This paragraph over at Ardwulf's lair really got me thinking:
It’s funny that we hear so many complaints from the MMO pundit class (of which I myself am a member,) to the effect that almost all MMOs are basically the same, and then when titles which are different are pointed out, they’re dismissed for putative ‘barriers’ set up against fun. D&D Online and EVE Online are two examples of this – both titles varying from a much inveighed-against paradigm, and both criticized for not matching expectations.
I think he really hit the nail on the head. What big budget MMOs have come along recently that were well and truly innovative? I would argue that AoC, EVE, DDO, MxO, Tabula Rasa, and City of Heroes all contained at least some major innovations. And all but two of those MMOs fell flat on their faces in the marketplace soon after launch. In many cases the very factors that set them apart are the features that many players complained about (e.g., the "link system" combat in MxO, the boggling complexity of EVE, or the heavy use of instancing and reliance on teamwork to progress in DDO). The main reason that MMOs are so rarely innovative is that publishers believe that there is little market for experimental MMO designs. And based on the behavior of most MMO gamers I'd be forced to conclude that they are right.
What I find even more frustrating is that there are a ton of games that really push the MMO design envelope, and that get almost completely ignored. Many of the commentators whining about a "lack of innovation" in MMOs have likely never even tried one. Below is a rundown of some of the ones I'm aware of (and I'll happily add in more). I will allow that many of these games stray so far from the design of a standard MMO that it's debatable whether they should even be considered MMOs. However, all of them are online multiplayer games that have the ability to support hundreds of simultaneous users.
If you are currently playing Everquest, Everquest II, World of Warcraft, Warhammer Online, or Lord of the Rings Online and aren't willing to try at least one or two of the following MMOs, you are part of the reason why big budget MMOs aren't generally innovative. You are therefore a giant hypocrite if you complain about it.
A Tale in the Desert: there is no combat. Players collaborate to "build a society." Myrmecology, raising ants, was recently added as a core system (no, really!).
Endless Forest: a social MMO where you are a deer. You can communicate with other deer only via sounds and body language.
Arden: the World of Willian Shakespeare: an MMO designed to teach you about the works of Shakespeare. Requires Never Winter Nights to play (designed with the NWN modding tools). Development was stopped because testers deemed it "not at all fun." But an interesting experiment nonetheless.
Wizard 101: it gets a lot of flack for being a semi FtP tween focused MMO. However the card based combat is like nothing I've seen in any other MMO, it has one of the better housing systems I've seen in an MMO, and the idea that you earn health/ mana potion refills by playing arcade and puzzle games is downright bizarre.

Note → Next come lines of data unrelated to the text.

r²SCAN + SOC gives PbBeGeO4 (Cm, no. 8) a hole-band spin splitting of 21 meV, a conduction-band spin splitting of 280 meV and a spin-splitting coefficient α for conduction electrons of 0.89 eV Å. r²SCAN+rVV10 predicts that KTaBr6 (F-43m) has a ⟨V_Bader⟩(K) of 23.3 Å³, a ⟨V_Bader⟩(Ta) of 12.0 Å³ and a ⟨V_Bader⟩(Br) of 37.4 Å³. DFT (r2SCAN) predicts that Ti2NiPd9 (P4/mmm, no. 123) has an abs(C_Q) for Ni of 9.26 MHz and a highest ν_NQR(Ni) of 5.07 MHz. r²SCAN + SOC gives wurtz-stannite AgCd2GaS4 a r2SCAN+SOC band gap of 1.58 eV. Experiment gives AgCd2GaS4 (Pmn21) a band gap of 2.15 eV (300 K). DFT (r2SCAN) gives EuIrTlH6 (F-43m, no. 216) a minimum iridium–hydrogen bond distance d_min of 1.68 angstrom, a minimum europium–hydrogen bond distance d_min of 2.75 angstrom and a minimum thallium–hydrogen bond distance d_min of 2.75 angstrom. DFT (r2SCAN) predicts that GdMoC2 (Pnma, no. 62) has a bare plasma frequency ω_pl of 2.89 eV, an rms electron group velocity at E_F of 3.70 ×10⁵ m/s, a product of resistivity and mean free path of 24.0 ×10⁻¹⁶ Ω m², a lowest Drude plasma frequency of 2.50 eV, a maximum plasma frequency of 3.40 eV and a resistivity–mean free path product along the best axis of 18.7 ×10⁻¹⁶ Ω m². DFT (r2SCAN) predicts that YPt7Sb2 (I4/mmm, no. 139) has a Re(ε) at 633 nm of 1.3 and an Im(ε) at 633 nm of 24. hybrid DFT (HSE06) predicts that CsCuPaTe3 (Cmcm, no. 63) has a theoretical energy gap of 1.67 eV. r²SCAN+rVV10 predicts that C5H4INO (P21/c, no. 14) has a volume per atom of 12.8 Å3/atom. In the lab, it shows a volume of 13.63 Å³/atom (295 K, diffraction). hybrid DFT (HSE06) predicts that CSO3ClF3 (P21/c) has a theoretical E_g (direct) of 6.62 eV and a theoretical E_g^SOC of 6.61 eV. DFT (r2SCAN) predicts that Ce6B2C3Br3 (P2/m, no. 10) has a formation energy per atom of -1.04 eV atom⁻¹. DFT (r2SCAN) predicts that Y3Ag4MnS8 (C2/m, no. 12) has a C46 of 7.8 GPa. r²SCAN+rVV10 predicts that Ba2Bi2S5 (C2/m, no. 12) has a theoretical energy gap of 1.65 eV. r²SCAN+U gives Co2Pd2O7 (Fd-3m) a K_0 of 179 GPa. DFT (r2SCAN) predicts that Rh2IrPt2 (Immm) has an avg. Bader charge (Rh) of 0.17 e, an avg. Bader charge (Ir) of -0.04 e and an avg. Bader charge (Pt) of -0.15 e. DFT (r2SCAN) predicts that Sr2NiSi3 (Fmmm, no. 69) has a C44 of 38.7 GPa, a C55 of 59.5 GPa and a C66 of 38.0 GPa.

Calculated properties

Q: What does PET-MAD-S 1.6 (machine-learned potential) give for rhombohedral In₄AlP₃Sb₂ [R3m]?
A: The shear modulus (Hill average) is 26.00 GPa, the Young's modulus (Hill average) is 67.56 GPa, the elastic constant C11 is 90.56 GPa, the elastic constant C12 is 37.56 GPa, the elastic constant C13 is 34.05 GPa and the elastic constant C33 is 113.5 GPa.

Task: estimate the GGA-PBEsol result for tetragonal YScN₂ [P4/mmm].
Answer: shear modulus (Hill average) 141.3 GPa, Young's modulus (Hill average) 338.4 GPa, elastic constant C11 372.8 GPa, elastic constant C12 93.77 GPa, elastic constant C13 90.86 GPa and elastic constant C33 381.2 GPa

Task: estimate the LDA result for h-tungsten trioxide [P6/mmm].
Answer: shear modulus (Hill average) 118.1 GPa, Young's modulus (Hill average) 294.9 GPa, elastic constant C11 402.7 GPa, elastic constant C12 97.58 GPa, elastic constant C13 37.06 GPa and elastic constant C33 625.4 GPa

Task: estimate the MACE-MPA-0 (machine-learned potential) result for Lu2GaAlO6 [R3].
Answer: shear modulus (Hill average) 76.77 GPa, Young's modulus (Hill average) 196.7 GPa, elastic constant C11 312.1 GPa, elastic constant C12 153.8 GPa, elastic constant C13 80.65 GPa and elastic constant C33 179.2 GPa

Task: estimate the PET-MAD-S 1.6 (machine-learned potential) result for orthorhombic HfZrNb₂N₄ [Pmm2].
Answer: shear modulus (Hill average) 177.8 GPa, Young's modulus (Hill average) 427.8 GPa, Poisson's ratio (Hill average) 0.203, longitudinal speed of sound in a polycrystal 7.090 km/s, transverse speed of sound in a polycrystal 4.329 km/s and elastic Debye temperature 636.3 K

Task: estimate the r2SCAN+rVV10 result for beta-H₂NiO₂ (started as C2/m).
Answer: shear modulus (Hill average) 47.84 GPa, Young's modulus (Hill average) 119.1 GPa, elastic constant C11 195.8 GPa, elastic constant C12 80.51 GPa, elastic constant C13 34.59 GPa and elastic constant C33 86.80 GPa

Q: What does MACE-MPA-0 (machine-learned potential) give for monoclinic AuB₃O₆ [C2]?
A: The shear modulus (Hill average) is 19.60 GPa and the Young's modulus (Hill average) is 53.64 GPa.

Q: What does MACE-MPA-0 (machine-learned potential) give for MnPdNi6 [P4/mmm]?
A: The shear modulus (Hill average) is 88.57 GPa, the Young's modulus (Hill average) is 229.0 GPa, the elastic constant C11 is 262.4 GPa, the elastic constant C12 is 148.7 GPa, the elastic constant C13 is 145.2 GPa and the elastic constant C33 is 252.2 GPa.

Task: estimate the PET-OMat-S (machine-learned potential) result for rhombohedral GdYPt₂Bi₂ [R3m].
Answer: shear modulus (Hill average) 41.14 GPa, Young's modulus (Hill average) 106.1 GPa, elastic constant C11 139.8 GPa, elastic constant C12 56.46 GPa, elastic constant C13 55.29 GPa and elastic constant C33 140.7 GPa

Q: What does PET-MAD-S 1.6 (machine-learned potential) give for monoclinic LiScN₂F₂ [P2₁/c]?
A: The shear modulus (Hill average) is 35.27 GPa and the Young's modulus (Hill average) is 87.77 GPa.

Task: estimate the GGA-PBEsol result for SiSn [P3m1].
Answer: shear modulus (Hill average) 35.92 GPa, Young's modulus (Hill average) 90.21 GPa, elastic constant C11 113.8 GPa, elastic constant C12 39.64 GPa, elastic constant C13 28.15 GPa and elastic constant C33 134.7 GPa

Q: What does MACE-MPA-0 (machine-learned potential) give for GaYN2 [P3m1]?
A: The shear modulus (Hill average) is 35.28 GPa, the Young's modulus (Hill average) is 94.30 GPa, the elastic constant C11 is 136.8 GPa, the elastic constant C12 is 70.26 GPa, the elastic constant C13 is 78.00 GPa and the elastic constant C33 is 139.6 GPa.

Q: What does PET-OMat-S (machine-learned potential) give for AgAuTe [Cmcm] (remark: doubtful: it relaxed to a cell whose proportions differ from the given one's by over 8%)?
A: The shear modulus (Hill average) is 13.34 GPa, the Young's modulus (Hill average) is 35.24 GPa, the Poisson's ratio (Hill average) is 0.321, the longitudinal speed of sound in a polycrystal is 2.434 km/s, the transverse speed of sound in a polycrystal is 1.251 km/s and the elastic Debye temperature is 137.2 K.

Task: estimate the Tersoff (force field) result for wurtzite Si₀.₅Ge₀.₅ [P6₃mc].
Answer: shear modulus (Hill average) 56.95 GPa, Young's modulus (Hill average) 140.1 GPa and energy relative to the I-4m2 structure 1.37 meV/atom

Q: What does PET-MAD-S 1.6 (machine-learned potential) give for tetragonal tungsten phosphide (WP) [I4₁md]?
A: The shear modulus (Hill average) is 112.4 GPa, the Young's modulus (Hill average) is 293.7 GPa, the elastic constant C11 is 412.4 GPa, the elastic constant C12 is 209.2 GPa, the elastic constant C13 is 179.7 GPa and the elastic constant C33 is 337.9 GPa.

Q: What does GGA-PBE give for wurtzite aluminum arsenide [P6₃mc]?
A: The shear modulus (Hill average) is 38.57 GPa, the Young's modulus (Hill average) is 97.15 GPa, the elastic constant C11 is 124.0 GPa, the elastic constant C12 is 45.07 GPa and the elastic constant C13 is 31.52 GPa.
In the lab, AlAs (F-43m) shows a shear modulus of 44 GPa and a Young's modulus of 116 GPa.

Task: estimate the GGA-PBE result for trigonal ordered In₀.₇₅Al₀.₂₅N [P3m1].
Answer: shear modulus (Hill average) 60.15 GPa, Young's modulus (Hill average) 157.0 GPa, elastic constant C11 215.2 GPa, elastic constant C12 95.63 GPa and elastic constant C13 83.26 GPa

Task: estimate the LDA result for hexagonal delafossite copper scandium oxide.
Answer: shear modulus (Hill average) 47.57 GPa, Young's modulus (Hill average) 130.0 GPa, elastic constant C11 232.7 GPa, elastic constant C12 79.77 GPa and elastic constant C13 121.9 GPa

Task: estimate the GGA-PBEsol result for B1 indium nitride.
Answer: shear modulus (Hill average) 104.8 GPa, Young's modulus (Hill average) 263.2 GPa, elastic constant C11 286.8 GPa, elastic constant C12 126.1 GPa, elastic constant C44 125.1 GPa and density of states within about 0.2 eV of the Fermi level 0.009 states/eV per atom

Task: estimate the PET-OMAD-S (machine-learned potential) result for Al4PAsSb2 [Cm].
Answer: shear modulus (Hill average) 32.63 GPa, Young's modulus (Hill average) 83.15 GPa, Poisson's ratio (Hill average) 0.274, Vickers hardness (empirical estimate) 4.928 GPa, longitudinal speed of sound in a polycrystal 5.261 km/s and transverse speed of sound in a polycrystal 2.936 km/s

Q: What does MACE-MPA-0 (machine-learned potential) give for CuGa2Al3O8 [P1] (remark: doubtful)?
A: The shear modulus (Hill average) is 60.92 GPa, the Young's modulus (Hill average) is 163.3 GPa, the Poisson's ratio (Hill average) is 0.340, the longitudinal speed of sound in a polycrystal is 7.299 km/s, the transverse speed of sound in a polycrystal is 3.591 km/s and the elastic Debye temperature is 551.0 K.

Task: estimate the PET-OMAD-S (machine-learned potential) result for cubic W₃Al [Pm-3n] (on the lattice of V3Al).
Answer: shear modulus (Hill average) 199.9 GPa, Young's modulus (Hill average) 519.0 GPa, elastic constant C11 804.0 GPa, elastic constant C12 241.6 GPa, elastic constant C44 158.6 GPa and Poisson's ratio (Hill average) 0.298

Task: estimate the PET-OMat-S (machine-learned potential) result for tetragonal Mn₃S₂Se [I-4m2] (remark: not the ground state).
Answer: shear modulus (Hill average) 18.60 GPa, Young's modulus (Hill average) 49.78 GPa, elastic constant C11 82.26 GPa, elastic constant C12 27.15 GPa, elastic constant C13 44.23 GPa and elastic constant C33 66.54 GPa

Task: estimate the GFN1-xTB (tight binding) result for trigonal In₅AlP₄As₂ [P3m1].
Answer: shear modulus (Hill average) 21.82 GPa, Young's modulus (Hill average) 58.77 GPa, elastic constant C11 94.76 GPa, elastic constant C12 50.81 GPa, elastic constant C13 41.26 GPa and elastic constant C33 119.3 GPa

Task: estimate the PBE+D3 result for rhombohedral magnesium germanium nitride (MgGeN₂) [R3m].
Answer: shear modulus (Hill average) 59.11 GPa, Young's modulus (Hill average) 152.0 GPa, elastic constant C11 215.8 GPa, elastic constant C12 82.47 GPa and elastic constant C13 46.99 GPa

Task: estimate the vdW-DF result for trigonal Hg₃S₂Te [P3m1].
Answer: shear modulus (Hill average) 9.46 GPa, Young's modulus (Hill average) 26.27 GPa, elastic constant C33 65.31 GPa, elastic constant C44 8.01 GPa, transverse speed of sound in a polycrystal 1.180 km/s and elastic Debye temperature 124.6 K

Q: What does LDA give for tetragonal YInN₂ [P4/mmm]?
A: The shear modulus (Hill average) is 112.0 GPa, the Young's modulus (Hill average) is 277.5 GPa, the elastic constant C11 is 337.1 GPa, the elastic constant C12 is 86.42 GPa, the elastic constant C13 is 104.9 GPa and the elastic constant C33 is 324.7 GPa.

Task: estimate the MACE-MPA-0 (machine-learned potential) result for cubic Al₃Ni [Pm-3m].
Answer: shear modulus (Hill average) 33.66 GPa, Young's modulus (Hill average) 92.14 GPa, elastic constant C11 181.3 GPa, elastic constant C12 84.68 GPa, elastic constant C44 26.35 GPa and Poisson's ratio (Hill average) 0.369
Experimentally, Al3Ni (Pnma) has a Young's modulus of 143 GPa.

Task: estimate the PET-OMAD-S (machine-learned potential) result for orthorhombic TaTi₂VSi₄ [Pmm2] (remark: doubtful: it relaxed to a cell whose proportions differ from the given one's by over 8%).
Answer: shear modulus (Hill average) 53.05 GPa and Young's modulus (Hill average) 142.4 GPa

Task: estimate the PET-OMat-S (machine-learned potential) result for Ti4ZnPbC2 [P-6m2].
Answer: shear modulus (Hill average) 71.13 GPa, Young's modulus (Hill average) 176.9 GPa, elastic constant C11 244.2 GPa, elastic constant C12 75.16 GPa, elastic constant C13 54.51 GPa and elastic constant C33 188.9 GPa

Q: What does PET-OMat-S (machine-learned potential) give for tetragonal BaEuV₂O₆ [P4/mmm]?
A: The shear modulus (Hill average) is 38.35 GPa, the Young's modulus (Hill average) is 106.4 GPa, the elastic constant C11 is 234.3 GPa, the elastic constant C12 is 89.18 GPa, the elastic constant C13 is 133.7 GPa and the elastic constant C33 is 236.2 GPa.

Q: What does PET-OMat-S (machine-learned potential) give for rhombohedral ZrAg [R-3m]?
A: The shear modulus (Hill average) is 17.72 GPa, the Young's modulus (Hill average) is 49.67 GPa, the energy relative to the P4/nmm structure is 200.7 meV/atom, the Poisson's ratio (Hill average) is 0.401, the longitudinal speed of sound in a polycrystal is 3.627 km/s and the transverse speed of sound in a polycrystal is 1.472 km/s.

Calculated properties

[r2SCAN+rVV10] CdHg2TeSe2 [#36]: density ρ = 7.20 g/cm³, energy above the convex hull of competing phases = 44 meV per atom, cohesive energy (E_coh) = 2.11 eV per atom
[r2SCAN+rVV10] Zn2Nd2Ba2H [#82] (remark: 4f moments left out; the magnetic order is undecided): largest local moment = 0.04 μB, magnetisation μ_0M = 0.05 T, absolute DOS spin polarization at E_F = 2 %
[r2SCAN+rVV10] GeSbSe2Br [#166]: bulk modulus B = 32 GPa
[r2SCAN] CuAg2SbS4 [#121], (101) surface: ionization potential (IP) = 5.50 eV
[r2SCAN] GdHf16TaC9N36 [#156]: bulk modulus B = 172 GPa
[r2SCAN] TlLa2 [#194], ISPIN = 1: atomic volume = 32.8 Å^3/atom
[PBEsol] Zr4Hg2N3 [#166]: atomic volume = 15.4 Å^3/atom
[r2SCAN] spinel ZnGa2O4 [Fd-3m], (100) surface (remark: may be polar): γ_surf = 1.89 J m⁻²
[PBEsol] AlGaMgSi10O24 [#1]: net magnetic moment μ = 0.00 Bohr magnetons per atom
[r2SCAN+rVV10] SnGeTe2 [Pm]: atomic volume = 30.1 Å^3/atom
[r2SCAN] Al2FeMn [#139]: net magnetic moment μ = 0.00 Bohr magnetons per atom; vs measured: Al2FeMn (alloy, Pm-3m): saturation moment per atom = 0.44 μB (2 K, SQUID)
[r2SCAN] Zr2CeC2N [#129] (remark: the magnetic order is undecided): net magnetic moment μ = 0.05 Bohr magnetons per atom
[r2SCAN] Na2Li2ZnTeO6 [Fddd], (001) surface: γ_surf = 0.50 J m⁻²
[r2SCAN] OsZnSi [Fdd2]: net magnetic moment μ = 0.00 Bohr magnetons per atom
[derived from HSE06, and from the study of self-trapping (r2SCAN+rVV10, with the carrier's self-interaction removed), with any spin-orbit correction] Ge2BrF3 [P212121]: theoretical conduction band minimum relative to the small hole polaron level, with any spin-orbit correction to E_g = 2.06 eV
[r2SCAN] Al3RuLu2 [#194]: net magnetic moment μ = 0.00 Bohr magnetons per atom
[r2SCAN+rVV10] CdOHF [#164], (0001) surface: ionization potential (semilocal DFT) = 8.30 eV, semilocal EA = 5.57 eV
[r2SCAN] Zr3LaN4 [#221]: atomic volume = 13.6 Å^3/atom
[r2SCAN+U+rVV10] TlFe(CO3)(SeO3) [R3]: atomic volume = 14.8 Å^3/atom
[r2SCAN+D4] Nb4Ti2N3Cl4F2 [#12] (remark: the magnetic order is undecided): largest local moment = 0.24 μB, magnetisation μ_0M = 0.05 T, absolute DOS spin polarization at E_F = 18 %, energy gain of the FM state over the most stable alternative spin configuration = 0.0 meV per magnetic atom
[r2SCAN] SnPb2O6 [#136]: net magnetic moment μ = 0.00 Bohr magnetons per atom
[HSE06] YLu3O6 [#206]: theoretical bandgap energy = 5.50 eV
[G0W0 with spin-orbit coupling] VCsF6 [#148]: theoretical bandgap energy = 6.83 eV
[the study of a defect (r2SCAN+rVV10, along one configuration coordinate)] BeZnS2 [#122], P dopant on a S site (P_S): room-temperature linewidth of the acceptor emission band = 0.40 eV, Huang-Rhys factor of the defect = 9.0
[HSE06] CuBC4N4 [#215]: theoretical minimum direct band gap = 5.00 eV
[r2SCAN] ScLaO3 [#194], (21-30) surface: γ_surf = 0.85 J m⁻²
[r2SCAN+rVV10] Ag5Bi4Se4S5 [I4/mmm]: net magnetic moment μ = 0.00 Bohr magnetons per atom
[r2SCAN+U] CoCs2F6 [#225]: atomic volume = 19.6 Å^3/atom; vs measured: volume = 19.68 Å³/atom (diffraction)
[r2SCAN+rVV10] B2AsP [R3m]: density ρ = 4.20 g/cm³, energy above the convex hull of competing phases = 32 meV per atom, cohesive energy (E_coh) = 5.08 eV per atom
[r2SCAN+rVV10] ThY2KSb2Te2 [#194]: bulk modulus B = 47 GPa
[r2SCAN+rVV10] Na5VWSe8 [C2], (010) surface: γ_surf = 0.23 J m⁻²
[r2SCAN] Ti2BaRb2O6 [#139]: shear modulus = 34 GPa, Young's modulus = 89 GPa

Cities XL: an upcoming MMO where you build cities. Entering closed beta in a few days, one to keep an eye on.
Puzzle Pirates: sword fights, crafting, ship to ship combat, and other systems are all resolved by playing puzzle mini games. Interesting "grouping" / social mechanics that many MMO designers would do well to examine.
Sports MMOs: there are way too many to list. The one I've spend some time in is Shot Online, which is based on golf. You play golf games with other players to gain levels and improve stats that affect things such as your accuracy or how far you can hit a ball. However, it's sufficiently skill based that a level one newbie can beat a vet if they are a better player. Others off the top of my head include Fantasy Tennis and Project Torque. You couldn't get any further from a swords and sorcery Diku MUD MMO than these games.
MANGBAND: a multiplayer version of Angband (a Tolkien themed rogulike). Rarely has more than three or four players on, but I've found the (minuscule) community to be quite friendly. The hard mode server is also the only perma-death MMO that I am aware of.
Planetside: the original, and currently only, MMO FPS. Still alive and kicking.
Asheron's Call: an older MMO that I personally have never gotten around to trying. However it still does a lot of things that few other MMOs have attempted, including ongoing updates that continually alter the world and push forward the game's narrative. This game is nearly as old as Everquest, and still more innovative than 95% of the MMOs on the market.
Those are all off the top of my head, I'm certain there are more that could go on that list. I didn't even get in to Diku MUD style MMOs that explore non fantasy settings, of which there are an increasing number. Innovative MMOs are out there. If you really want to see publishers take more risks with experimental MMO designs, seek these games out and at least try them.